No one went to school or work that day. We stayed home and cried and tried to make sense of what had happened. I was shocked by how hard it was hitting me also. I have lost many pets before, but never so suddenly. I was trying to comfort my son through my own emotional breakdown. I decided to let him see me cry. I determined it was okay for him to see me so upset, it let him know it was okay for him to be distraught too. I didn’t try to sugarcoat it, only acknowledge his feelings, and that I shared them too. It was sad, and it was shocking, and it was hard to process that she was gone.

The hardest part in comforting him is that we had no answers for why she was gone. Any books I looked for referenced animals who were very old and had lived a long, full life. It was their time. Most of the time, this is how it happens after all. It is certainly how he thought of death. Someone gets old, sometimes they get sick, and they die, but they lived a long, happy life and are not suffering anymore. Lacey was young, younger than him, and healthy as far as we had known. We could not answer why she had suddenly died. We couldn’t say she was very old and had lived a long, full life. She was just gone. It didn’t feel like we had lost her, it felt like she had been taken from us.

I answered questions about where she was now. He wanted to know where she was physically and where she was spiritually. I answered to the best of my ability. I told him what I believed and told him he could choose to believe what he liked. I learned that he was scared she was somewhere, wondering where he was and worried about him. I tried to put his mind at ease about that.

My friend brought him a small grey stuffed cat that he carried with him everywhere for a week. He took it to school, and mercifully, his amazing teachers allowed him to keep it with him. Having that cat to physically hold onto helped a lot. He placed it next to him on the bed where she used to sleep in an effort to fill the void.

The day of her death happened to also be election day. I watched Trump win and legitimately wondered if the day had been a dream. Lacey was dead, Trump was president-elect, and nothing seemed real. Part of me went to bed expecting to wake up to discover none of it had actually happened. When I woke up the next morning, I watched Hillary give her speech. I understood why she needed to remain strong and stoic during that speech, but I was glad for the brief crack in her voice, and for the tears welling up in Bill’s eyes behind her. It was reassuring to know they were sad, and that it was okay that we were sad too. It validated my decision to allow my son to see me upset.

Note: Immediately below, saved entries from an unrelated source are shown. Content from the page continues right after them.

Calculated properties

With GW (G₀W₀@PBE), we obtain for rhombohedral In1 O3 Y1 (R32) a theoretical band gap of 4.05 eV. Experiment gives In1 O3 Y1 (P63cm) a band gap of 3.8 eV (powder, diffuse reflectance edge).
Calculations on a nanosheet of In4 S1 Se3 (+1.6% biaxial strain in its plane) with PW91 yield a theoretical band gap of 1.29 eV.
With DFT (PBEsol), we obtain for cubic Br1 In1 (Pm-3m) a theoretical band gap of 0.59 eV. Measurements on Br1 In1 (Cmcm) find a band gap of 2.13 eV (an indirect exciton gap, at 2 K, by wavelength-modulated absorption, on a single crystal).
With DFT (r2SCAN), we obtain for monoclinic As1 In2 P1 (Cm) a theoretical band gap of 0.31 eV.
Calculations on tetragonal O6 Sn1 Sr2 Zr1 (I4/m) with DFT (r2SCAN) yield a theoretical band gap of 4.80 eV.
Calculations on cubic F6 Ni1 Zr1 (Fm-3m) with DFT (PBE) yield a theoretical band gap of 1.67 eV.
With hybrid DFT (HSE06), we obtain for Ge3HfSn2O9 (P4mm) a theoretical band gap of 2.75 eV.
With PBE0@PBE, we obtain for monoclinic In2 O4 Pb1 (Cc) a theoretical band gap of 4.37 eV.
Calculations on SnNbTe4 (P-6m2) with rev-vdW-DF2 yield a theoretical band gap of 0.00 eV.
Calculations on HfZrO4 (P-4m2) (+0.8% uniaxial strain along [001]) with DFT (PBE) yield a theoretical band gap of 4.31 eV.
Calculations on rhombohedral As1 Br1 Na1 Y1 (R3m) (at 8 GPa) with DFT-LDA yield a theoretical band gap of 1.41 eV.
Calculations on tetragonal C1 N1 Nb2 (P4/mmm) (-1% biaxial strain in the (001) plane) with DFT (PBEsol) yield a theoretical band gap of 0.00 eV.
With revTPSS, we obtain for bcc W a theoretical band gap of 0.00 eV. In the lab, it shows a band gap of 0 eV (a metal, no gap).
Calculations on monoclinic Al3 N4 Y1 (Cm) with B3LYP yield a theoretical band gap of 4.26 eV.
With DFT (r2SCAN), we obtain for tetragonal Ge1 Si1 Ti2 (P4/mmm) a theoretical band gap of 0.00 eV.
With HSEsol, we obtain for a sheet of Sn2S3Se a theoretical band gap of 1.78 eV.
Calculations on tetragonal Pb3 Se4 Sn1 (P4/mmm) (+2.4% uniaxial strain along [110], other dimensions held) with hybrid DFT (HSE06) yield a theoretical band gap of 0.45 eV.
Calculations on a nanosheet of Ge1 Te1 with DFT (r2SCAN) yield a theoretical band gap of 1.03 eV.
With PBE+D3(BJ), we obtain for rhombohedral Bi1 Na1 S2 (R-3m) (-0.5% biaxial strain in the (0001) plane) a theoretical band gap of 1.49 eV. As measured, Bi1 Na1 S2 (alloy, Fm-3m) has a band gap of 1.4 eV (nanostructure, optical absorption).
With DFT (r2SCAN), we obtain for orthorhombic Ba4 Hf1 O12 Ti2 Zr1 (Amm2) (+2% biaxial strain in the (100) plane) a theoretical band gap of 2.80 eV.
Calculations on tetragonal Lu1 Nb1 O4 (P-4m2) with DFT (PBE) yield a theoretical band gap of 1.37 eV.
Calculations on hexagonal Bi1 Mg1 (P-6m2) with DFT-LDA yield a theoretical band gap of 0.00 eV.
Calculations on monoclinic In6 Se7 (P2_1/m) (+1% uniaxial strain along [100]) with DFT (r2SCAN) yield a theoretical band gap of 0.24 eV. When unstrained In6 Se7 (P21/m) is measured, the band gap is 0.77 eV (20 K, microtransmittance).
Calculations on CaZnO2 (R3m) with HSE06@PBE yield a theoretical band gap of 3.18 eV.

Calculations on RhPd2PtSn2 (Pmc21) with DFT (r2SCAN) yield a Re ε_r at 633 nm wavelength of -4.4 and an absorptive part ε_2 of the complex permittivity for 633 nm light of 19.

Calculations on Ag2Ca (Fd-3m, cubic) with DFT (r2SCAN) yield a Re ε_r at 633 nm wavelength of -12 and an absorptive part ε_2 of the complex permittivity for 633 nm light of 3.8.

With r2SCAN+rVV10, we obtain for Ni2La2I (P-6m2, hexagonal) a Re ε_r at 633 nm wavelength of 2.4 and an absorptive part ε_2 of the complex permittivity for 633 nm light of 11.

Calculations on Zr2Hf3MgN6 (C2/m, monoclinic) with DFT (r2SCAN) yield a Re ε_r at 633 nm wavelength of -11 and an absorptive part ε_2 of the complex permittivity for 633 nm light of 6.8.

With DFT (r2SCAN), we obtain for Zn2Rh7Ba3 (R-3m, rhombohedral) a Re ε_r at 633 nm wavelength of -5.5 and an absorptive part ε_2 of the complex permittivity for 633 nm light of 22.

Calculations on RhTi6As2 (P-62m, hexagonal) with DFT (r2SCAN) yield a Re ε_r at 633 nm wavelength of -3.4 and an absorptive part ε_2 of the complex permittivity for 633 nm light of 25.

With DFT (r2SCAN), we obtain for CoErGe2 (Cmcm, orthorhombic) a Re ε_r at 633 nm wavelength of 2.2 and an absorptive part ε_2 of the complex permittivity for 633 nm light of 11.

With DFT (r2SCAN), we obtain for Ga2Nb3TiN2 (P3m1, trigonal) a Re ε_r at 633 nm wavelength of 8.9 and an absorptive part ε_2 of the complex permittivity for 633 nm light of 27.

First-principles data

Task: estimate the r²SCAN+rVV10 result for an O atom (in C12H15HfO; bonded to H and Hf; accepting 2 H bonds from O) of the adsorbed product of the step O-Hf(MeCp)2(OMe)* + H2O + H2O → O-Hf(MeCp)2(OH)* + MeOH + H2O (earlier: Hf(MeCp)2Me(OMe) binds at O-H and loses Me as CH4) on SiO2(101) (α-cristobalite, single SiOH: 4.9 nm⁻²) (coverage 0.61 per nm²) (remark: the product may have lower forms).
Answer: d_O-H 0.96 Å, d_O-Hf 2.04 Å, shortest H···acceptor distance among hydrogen bonds accepted from O 1.74 Å and vertical position with respect to the top non-H surface atom prior to adsorption 1.4 Å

DFT results

Formula	Symmetry	System	Method	Remark	Result	measured
Al<sub>2</sub>Zr<sub>4</sub>CN	P-3m1, #164	neutral native Al interstitial, 32-atom cell	PBEsol	-	D(E) averaged from about 0.4 eV below to about 0.4 eV above E<sub>F</sub> 0.368 states/eV per atom	-
zincblende zinc(II) selenide	-	(110) surface plane, 6.0 Å film	PET-OMAD-S (machine-learned potential)	-	surface energy per unit area 0.43 J/m^2	surface energy 0.6 J/m² ((110) face, fracture energy, fracture experiments)
rhombohedral graphite (carbon)	-	neutral native C interstitial, 32-atom cell, from the pure elements	rVV10	doubtful: it includes the strain energy of another functional's geometry	formation energy 7.33 eV	-
molybdenum sulfide selenide	C2/m, #12	2D sheet, 1 layer	LDA	-	cleaving energy 0.29 J/m^2	-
Simulation summary

We ran HISS on Sr$_{Ga}$ in wurtzite GaN (μ$_{tot}$(q = 0) = 1 μB, μ$_{tot}$(q = -1) = 0 μB) and found that its ΔQ in the one-dimensional configuration coordinate diagram (0/-1) is 2.35 amu^½ Å and its peak atomic displacement for the 0/-1 charge-state pair is 0.13 Å.

We ran HSE06 on Sb$_{Si}$–V$_{Si}$ in diamond cubic Si (total magnetic moment 1 μB for q = 0 and 0 μB for q = -1, metastable configuration at q = 0) (remark: the spin is unsure; may be a broken-symmetry spin state; it has rearranged away from the named sites) and found that its ΔQ in the one-dimensional configuration coordinate diagram (0/-1) is 8.95 amu^½ Å and its peak atomic displacement for the 0/-1 charge-state pair is 0.71 Å.

We ran r²SCAN on Hg$_{Al}$ in 2H-AlN (μ$_{tot}$(q = 0) = 1 μB, μ$_{tot}$(q = -1) = 0 μB) and found that its ΔQ in the one-dimensional configuration coordinate diagram (0/-1) is 1.91 amu^½ Å and its peak atomic displacement for the 0/-1 charge-state pair is 0.12 Å.

We ran HSE06 on P$_{Hf}$ in monoclinic HfO$_{2}$ (μ$_{tot}$(q = 0) = 1 μB, μ$_{tot}$(q = -1) = 0 μB) (remark: one charge is never the lowest (negative U)) and found that its ΔQ in the one-dimensional configuration coordinate diagram (0/-1) is 2.17 amu^½ Å and its peak atomic displacement for the 0/-1 charge-state pair is 0.14 Å.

First-principles data

| compound | symmetry | functional | total magnetic moment per atom [μ_B/atom] |
|---|---|---|---|
| HfBrCl | P-3m1, no. 164 | HSE06+D3 | 0.00 |
| CuZnS2 | R3m, no. 160 | r2SCAN | 0.00 |
| weberite Cd2Sb2O7 | - | r2SCAN+rVV10 | 0.00 |
| RbPd5 | P6/mmm, no. 191 | PBE | 0.00 |
| UWO6 | P4 | r2SCAN+D4 | 0.00 |
| BiPO4 | I41/amd, no. 141 | r2SCAN | 0.00 |
| Ca2BiI | C2/m, no. 12 | r2SCAN+rVV10 | 0.00 |
| ZnPtV2O8 | Pmma, no. 51 | r2SCAN | 0.00 |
Q: What does DFT (r2SCAN) give for a neutral vacant N site in β-tantalum oxynitride (space group P21/c, monoclinic)?
A: The change of the net moment by a vacancy is 0.00 μB.

Task: estimate the DFT (r2SCAN) result for a neutral Y vacancy in Y11Ir4Tl9 (space group Cmmm).
Answer: change of the net moment by a vacancy 0.00 μB

Task: estimate the r²SCAN+rVV10 result for a neutral Cd vacancy in CdZn2S3 (space group Cmc21).
Answer: change of the net moment by a vacancy 0.00 μB

Task: estimate the r²SCAN+U result for a neutral vacant O site in NiCaO2 (space group R-3m, rhombohedral).
Answer: change of the net moment by a vacancy 0.00 μB

Q: What does DFT (r2SCAN) give for a neutral vacant Bi site in silver bismuth tetraiodide (AgBiI4) (space group Imma, orthorhombic) (remark: unsure)?
A: The change of the net moment by a vacancy is 0.00 μB.

Q: What does r²SCAN+U give for a neutral vacant O site in NiTeO4 (space group P21/c, monoclinic)?
A: The change of the net moment by a vacancy is 0.00 μB.

Task: estimate the DFT (r2SCAN) result for a neutral vacant Mn site in Al2NiMn (space group P4/mmm, tetragonal).
Answer: change of the net moment by a vacancy -2.7 μB

Q: What does DFT (r2SCAN) give for a neutral O vacancy in Li3MnNb4O12 (space group P1)?
A: The change of the net moment by a vacancy is -0.57 μB.

Q: What does DFT (r2SCAN) give for a neutral vacant N site in In2Eu4N (space group I41/amd, tetragonal)?
A: The change of the net moment by a vacancy is 2.18 μB.

Task: estimate the DFT (r2SCAN) result for a neutral vacant Al site in Al2ZnGeN4 (space group Pmn21, orthorhombic).
Answer: change of the net moment by a vacancy 3 μB

Q: What does r²SCAN+rVV10 give for a neutral Se vacancy in Sc2GeSe (space group I41/amd)?
A: The change of the net moment by a vacancy is 1 μB.

Task: estimate the r²SCAN+rVV10 result for a neutral O vacancy in SrYO (space group C2/m).
Answer: change of the net moment by a vacancy 0.00 μB

Task: estimate the r²SCAN+rVV10 result for a neutral vacant S site in ScAsS (space group P4/nmm, tetragonal).
Answer: change of the net moment by a vacancy 0.00 μB

Task: estimate the DFT (r2SCAN) result for a neutral Al vacancy in LiAlTe2 (space group I-42d).
Answer: change of the net moment by a vacancy 1 μB

Task: estimate the DFT (r2SCAN) result for a neutral Sr vacancy in Sr12Al14O33 (space group P1).
Answer: change of the net moment by a vacancy 0.00 μB

Task: estimate the DFT (r2SCAN) result for a neutral vacant Cu site in CdCuAgSiS4 (space group Pc, monoclinic).
Answer: change of the net moment by a vacancy 0.00 μB

Task: estimate the DFT (r2SCAN) result for a neutral vacant In site in In2IrSr (space group Cmcm, orthorhombic).
Answer: change of the net moment by a vacancy 0.00 μB

Q: What does DFT (r2SCAN) give for a neutral vacant Fe site in Al16Fe3Y4 (space group P4/mmm, tetragonal)?
A: The change of the net moment by a vacancy is 1.72 μB.

Task: estimate the DFT (PBEsol) result for a neutral O vacancy in Cu3Nb2O8 (space group P-1).
Answer: change of the net moment by a vacancy 0.05 μB

Q: What does DFT (r2SCAN) give for a neutral vacant Cu site in HgCuAgSiSe4 (space group I-4, tetragonal)?
A: The change of the net moment by a vacancy is 0.00 μB.

Task: estimate the r²SCAN+rVV10 result for a neutral vacant O site in Ti2PbO6 (space group C2/m, monoclinic).
Answer: change of the net moment by a vacancy 0.00 μB

Q: What does DFT (r2SCAN) give for a neutral vacant Fe site in Ni5Fe4 (space group I4/mmm, tetragonal)?
A: The change of the net moment by a vacancy is -2.11 μB.

Q: What does r²SCAN+rVV10 give for a neutral Sc vacancy in ScIn3S6 (space group Pm)?
A: The change of the net moment by a vacancy is 0.00 μB.

Task: estimate the r²SCAN+rVV10 result for a neutral vacant Cd site in Cd3Te2S (space group P3m1, trigonal).
Answer: change of the net moment by a vacancy 0.00 μB

Task: estimate the DFT (r2SCAN) result for a neutral C vacancy in VCrAlC (space group P-3m1).
Answer: change of the net moment by a vacancy 4.34 μB

Task: estimate the r²SCAN+U result for a neutral vacant vanadium site in V4YGd3O16 (space group C222, orthorhombic).
Answer: change of the net moment by a vacancy -1 μB

Task: estimate the r²SCAN+rVV10 result for a neutral Cd vacancy in HgCd3Se4 (space group P-43m).
Answer: change of the net moment by a vacancy 0.00 μB

Q: What does r²SCAN+rVV10 give for a neutral I vacancy in LiAuI4 (space group P21/c)?
A: The change of the net moment by a vacancy is 1 μB.

Q: What does DFT (r2SCAN) give for a neutral Pd vacancy in WPd2 (space group Immm)?
A: The change of the net moment by a vacancy is 0.00 μB.

Q: What does DFT (r2SCAN) give for a neutral vacant Cu site in Hf3Cu2Tl2Se8 (space group C2/m, monoclinic)?
A: The change of the net moment by a vacancy is 0.00 μB.

Q: What does DFT (r2SCAN) give for a neutral vacant S site in ZnCu2GeTe2S2 (space group C2, monoclinic)?
A: The change of the net moment by a vacancy is 0.00 μB.

Task: estimate the DFT (r2SCAN) result for a neutral vacant S site in GaZn3AgS5 (space group P1, triclinic).
Answer: change of the net moment by a vacancy 0.00 μB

the gas-phase dissociation NbEtCl4⁻ → NbCl4⁻ + C2H5 | ωB97M-V//ωB97X-D3(BJ) (remark: not checked against measurements) | dissociation energy at 0 K: 1.67 eV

Calculated properties

Task: estimate the LAK on r2SCAN geometries result for an O atom (bonded to 2 In and 2 Ga at 1.88 to 2.31 Å) in amorphous In-Ga oxide (In:Ga = 1:1) (defect-free, quenched sample 2) (remark: such values missed their lab check; a learned potential made the glass).
Answer: nuclear quadrupole coupling constant C_Q of ¹⁷O -2.68 MHz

ordered In0.75Ga0.25Se0.25S0.75 in Pm, No. 6, -1% (001) biaxial strain by r2SCAN meta-GGA → volume 24.3 Å³ per atom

First-principles data

1. C5H4F2OS2 [C2/c], +1.5% biaxial strain in the (100) plane, other dimensions held: RS-DDH theoretical smallest valence-to-conduction band gap at the same k-point 6.464 eV
2. rhombohedral ZrFeBiSrO$_{6}$ [R3]: PBEsol (remark: not the ground state; doubtful: two programs disagree under PBEsol) m$_{e}$* 3.56 m_e
3. monoclinic Sr-Ir-Cd compound Sr$_{2}$IrCd$_{2}$ [C2/m]: r²SCAN mean radius of the first coordination shell around the cadmium site 2.802 Å
4. monoclinic Ge$_{6}$H$_{22}$N$_{2}$O$_{6}$P$_{2}$ [P2$_{1}$/c]: rVV10 E$_{f}$ -0.48 eV atom⁻¹
5. KCaHgSb [P-43m]: PBEsol C$_{44}$ 19.29 GPa, Poisson's ratio (Hill) 0.217, polycrystalline P-wave velocity 3.095 km/s, isotropic aggregate V$_{S}$ 1.861 km/s, Debye temperature from elastic constants 196.9 K
6. tetragonal copper cadmium oxide Cu$_{2}$CdO$_{4}$ [I4$_{1}$/a]: LDA (remark: doubtful: it includes the strain energy of another functional's geometry) E$_{f}$ -0.90 eV atom⁻¹
7. tetragonal silver nickel tin sulfide Ag$_{2}$NiSnS$_{4}$ [I$\bar{4}$]: r²SCAN magnetic moment 0.00 μ_B/atom
8. monoclinic manganese mercury iodide MnHgI$_{2}$ [C2/m]: HSE06 highest spin moment of any atom 4.500 Bohr magnetons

Computed values

crystal, space group, system, theory, remark, defect formation energy [eV]
barium indium vanadium fluoride BaInVF₆, P3m1, "neutral Ba self-interstitial, 27-atom cell, chemical potentials of the pure elements", HSE06, doubtful: it includes the strain energy of another functional's geometry, -0.64
lanthanum silver silicide La₂AgSi, P2₁/m, "neutral Ag vacancy, 32-atom cell, chemical potentials of the pure elements", r²SCAN+SOC, doubtful: it includes the strain energy of another functional's geometry, 0.82
Cd₅ZnS₂Se₄, Cm, "neutral Se-on-S antisite defect (site 2 of 2), 36-atom cell, chemical potentials of the pure elements", r²SCAN+D3(BJ)-ATM, -, 0.25
Ti₂Ta₂Co intermetallic, I4/mmm, "neutral Ti-on-Ta antisite defect, 25-atom cell, chemical potentials of the pure elements", PET-OMat-S (machine-learned potential), doubtful: it relaxed to a cell whose proportions differ from the given one's by over 8%, -0.14
ScCo₄Al₈ intermetallic, I4/mmm, "neutral Co-on-Al antisite defect (next to 6 Al and 4 Co), 26-atom cell, chemical potentials of the pure elements", SevenNet-0 (machine-learned potential), -, 0.42
scandium aluminum nitride Sc₂Al₃N₅, Imm2, "neutral N vacancy (next to 3 Al and 1 Sc), 50-atom cell, chemical potentials of the pure elements", GGA-PBEsol, -, 4.45
Mg₃Cd₃S₅Te, Cm, "neutral Mg vacancy (next to 4 S), 36-atom cell, chemical potentials of the pure elements", r²SCAN, -, 5.94
tungsten molybdenum nitride W₃Mo₅N₄, Pmm2, "neutral N vacancy (site 2 of 4), 24-atom cell, chemical potentials of the pure elements", r²SCAN, -, 0.72
tin germanide SnGe₃, C2/m, "neutral Sn-on-Ge antisite defect (site 6 of 6), supercell of 32 atoms, under tin-rich conditions", HSE06, doubtful: it includes the strain energy of another functional's geometry, 0.19
zirconium titanium nickel antimonide Zr₂TiNi₄Sb₄, I4̄2m, "neutral Ti-on-Ni antisite defect, 33-atom cell, chemical potentials of the pure elements", SevenNet-l3i5 (machine-learned potential), -, -0.63
InAlAsSb, Cm, "neutral In vacancy (next to 4 As), 32-atom cell, chemical potentials of the pure elements", PET-OMat-S (machine-learned potential), -, 3.02
La₂Ni₃Zn₅ intermetallic, P4̄m2, "neutral Ni self-interstitial, 30-atom cell, chemical potentials of the pure elements", HSE06, doubtful: it includes the strain energy of another functional's geometry, 0.17
magnesium cadmium sulfide MgCdS₂, R3m, "neutral S vacancy (next to 4 Mg), 32-atom cell, chemical potentials of the pure elements", HSE06, doubtful: it includes the strain energy of another functional's geometry, 4.63
Ba5Ca, P4/mmm, "neutral He interstitial, 24-atom cell, Ca-rich", TM, doubtful: it includes the strain energy of another functional's geometry, 0.60
HfTa4Nb2C7, P-1, "neutral Nb vacancy, 28-atom cell, from the pure elements", GGA-PBEsol, -, 5.01
BaMgPdZn, R3m, "neutral Ba vacancy, 32-atom cell, from the pure elements", GGA-PBEsol, -, 2.48
titanium telluride TiTe₂, P6₃mc, "neutral H at an interstitial site, supercell of 24 atoms, under tellurium-rich conditions", rVV10, -, 0.82
lanthanum aluminum germanide La₂Al₂Ge, Cmcm, "neutral Al vacancy (next to 1 Al and 2 Ge), 30-atom cell, chemical potentials of the pure elements", LDA, doubtful: it includes the strain energy of another functional's geometry, 1.97
calcium aluminum fluoride CaAlF₆, Fm3̄m, "neutral Al vacancy, 32-atom cell, chemical potentials of the pure elements", r²SCAN, -, 21.06
copper zinc rhodium oxide CuZnRhO₄, Imma, "neutral Cu vacancy, 28-atom cell, chemical potentials of the pure elements", GGA-PBEsol, -, 1.63
TiPtAl intermetallic, P6₃/mmc, "neutral Ti vacancy, 36-atom cell, chemical potentials of the pure elements", PET-OMat-S (machine-learned potential), -, 1.87
Bi2Se3, P21/m, "neutral Se-on-Bi antisite (site 2 of 2), 40-atom cell, Se-rich", optPBE-vdW, doubtful: it includes the strain energy of another functional's geometry, 1.04
Mg₆GaSn intermetallic, P4/mmm, "neutral Ga-on-Mg antisite defect (next to 8 Mg and 4 Sn), 32-atom cell, chemical potentials of the pure elements", vdW-DF3-opt1, -, 0.11
hafnium zirconium tantalum nitride Hf₃Zr₃TaN₈, R3̄m, "neutral Ta-on-Zr antisite defect, 30-atom cell, chemical potentials of the pure elements", r²SCAN, -, 1.90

When KCu4SnSe4 (P4/mmm) is calculated with r²SCAN, the net magnetization is 0.00 μ_B/atom.
We ran r²SCAN on LaPtPb (No. 194) and found that its shear modulus μ is 27 GPa and its modulus of elasticity in tension is 73 GPa.
We ran r2SCAN+rVV10 on RbCuCrF₆ (No. 62) (remark: the magnetic order is undecided) and found that its maximum magnetic moment on an individual atom is 2.36 Bohr magnetons, its net magnetization is 0.00 T and its energy of the lowest non-ferromagnetic order relative to the ferromagnetic state is -18 meV per magnetic atom.
We ran r²SCAN on double perovskite Sr2AlTaO6 (Fm-3m) and found that its ΔEf is -3.38 eV per atom.
We ran r²SCAN on Cs₂Ga₂Te₃Se (No. 44) and found that its net magnetization is 0.00 μ_B/atom.
We ran r2SCAN+rVV10 on Cs₄MgBi₂ (No. 166) and found that its ΔEf is -0.50 eV per atom.
When Li4YCl5 (P63/mmc) is calculated with r²SCAN, the volume is 17.9 Å³ per atom.
When Mn₂SiO₄ (No. 227) (double counting: following, kelvin: 600) is calculated with PBEsol+DMFT at 600 K, paramagnetic, the PM-phase electronic gap within DMFT is 4.5 eV, the largest PM-state long-lived site magnetic moment along one axis calculated with DMFT is 4.8 Bohr magnetons and the highest DMFT-calculated instantaneous local moment along the quantization axis is 4.86 Bohr magnetons.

It’s been two weeks since that awful day, and we have returned to our normal routines, but it still hits us sometimes. We still pause at the top of the stairs expecting her to be blocking our way. My son wakes up sullen nearly every morning when he doesn’t find her beside him in bed. We are still trying to make sense of it, for ourselves, and for him. I have reassured him he will not forget her, another concern of his. That no matter how many cats he has, she will always be that special cat to him. As a mother, there is an ache to make everything better for him and to take away this pain, but I know that it is important for him to feel these emotions and work through them. All I can do is open my ears and my arms for him, and let him know how much I miss her too.